Writing your life story is an intensely personal experience. It’s also really hard, like acting as your own legal counsel. How do you build a case for the life you’ve lived? How do you zoom out and fully see and capture that life in words?

It can be, and is, done by many brave memoirists every day. But does that mean you should? Or that you have to?

I’ve been struggling with these questions in regard to my own memoir (I even have a title for the damn thing). Several false starts, structural reorganizations, and bouts of analysis paralysis later, and I’m officially out of denial. I’m going to need to outsource this thing. I need to hire a ghostwriter.
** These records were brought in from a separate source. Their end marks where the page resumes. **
According to r²SCAN, BaAlF5 in P212121 (at 300 K) has a 50% thermal conductivity accumulation frequency of 46 cm⁻¹ and a 90% thermal conductivity accumulation frequency of 299 cm⁻¹.
At the r2SCAN+rVV10 level, molybdenum sulfide selenide in P-6m2 (T = 300 K) shows a 50% thermal conductivity accumulation frequency of 87 cm⁻¹ and a 90% thermal conductivity accumulation frequency of 151 cm⁻¹.
At the r2SCAN+U level, Ni3PdO6 (nickel palladium oxide) in R3 (T = 300 K) shows a 50% thermal conductivity accumulation frequency of 88 cm⁻¹ and a 90% thermal conductivity accumulation frequency of 173 cm⁻¹.
According to r2SCAN+U, MgMnO2 (magnesium manganese oxide) in R-3m (T = 600 K) has a 50% thermal conductivity accumulation frequency of 120 cm⁻¹ and a 90% thermal conductivity accumulation frequency of 346 cm⁻¹.
According to r²SCAN, YbCuW2O8 (ytterbium copper tungsten oxide) in P2/c (T = 300 K) has a 50% thermal conductivity accumulation frequency of 50 cm⁻¹ and a 90% thermal conductivity accumulation frequency of 263 cm⁻¹.
According to r²SCAN, ZnBeS2 (zinc beryllium sulfide) in P3m1 (T = 300 K) has a 50% thermal conductivity accumulation frequency of 65 cm⁻¹ and a 90% thermal conductivity accumulation frequency of 197 cm⁻¹.
At the r2SCAN+rVV10 level, Sr5CaS6 (strontium calcium sulfide) in C2/m (T = 300 K) shows a 50% thermal conductivity accumulation frequency of 54 cm⁻¹ and a 90% thermal conductivity accumulation frequency of 124 cm⁻¹.
At the r²SCAN level, BiInTa2O8 (bismuth indium tantalum oxide) in P-1 (T = 300 K) shows a 50% thermal conductivity accumulation frequency of 51 cm⁻¹ and a 90% thermal conductivity accumulation frequency of 287 cm⁻¹.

Tell me that’s not ironic.

It was a struggle to admit this because on some level, hiring someone to tell something as intensely personal as your life story, feels a little like outsourcing your soul.

A writer hiring a ghostwriter? This has got to be a sign of the apocalypse. But, here are some arguments in defense of my decision.

1. Time: It’s the most valuable commodity of all and if there aren’t enough hours in the day, it’s not like you can buy more. Protect your time fiercely, by devoting it fully to your top priorities.

2. Priorities: When you get something done it’s because you’ve made it a priority. There are many reasons why some things become priorities and others don’t. But pretending that it’s a mystery – that everything that “should” be a priority, is automatically one – is lying to yourself. If it’s a priority, you’ll get it done. If it’s not, you’ll hire someone else to do it for you. If you simply ignore it – you never wanted it done in the first place. Priorities are also driven by your level of interest.

3. Interest: Just because other people find your life story fascinating, doesn’t make you legally required to agree with them. If you know on some level, that your story is interesting or inspiring, all that means is that it should be written. But not necessarily by you. In fact, outsourcing it to someone who “gets it” and can tell it in a way that you cannot, is probably the smarter decision.

If you sit down to write your life story and end up boring yourself – don’t fight it (like I‘ve been trying to do). Go back to the business of living your fascinating life. Let someone else make a case on your behalf. Who knows – you might find out that you’re far more fascinating than you previously believed?

Your story can change lives. But only if it gets done – and done well. Firing yourself from the job of writing it might be the most selfless decision you’ll ever make.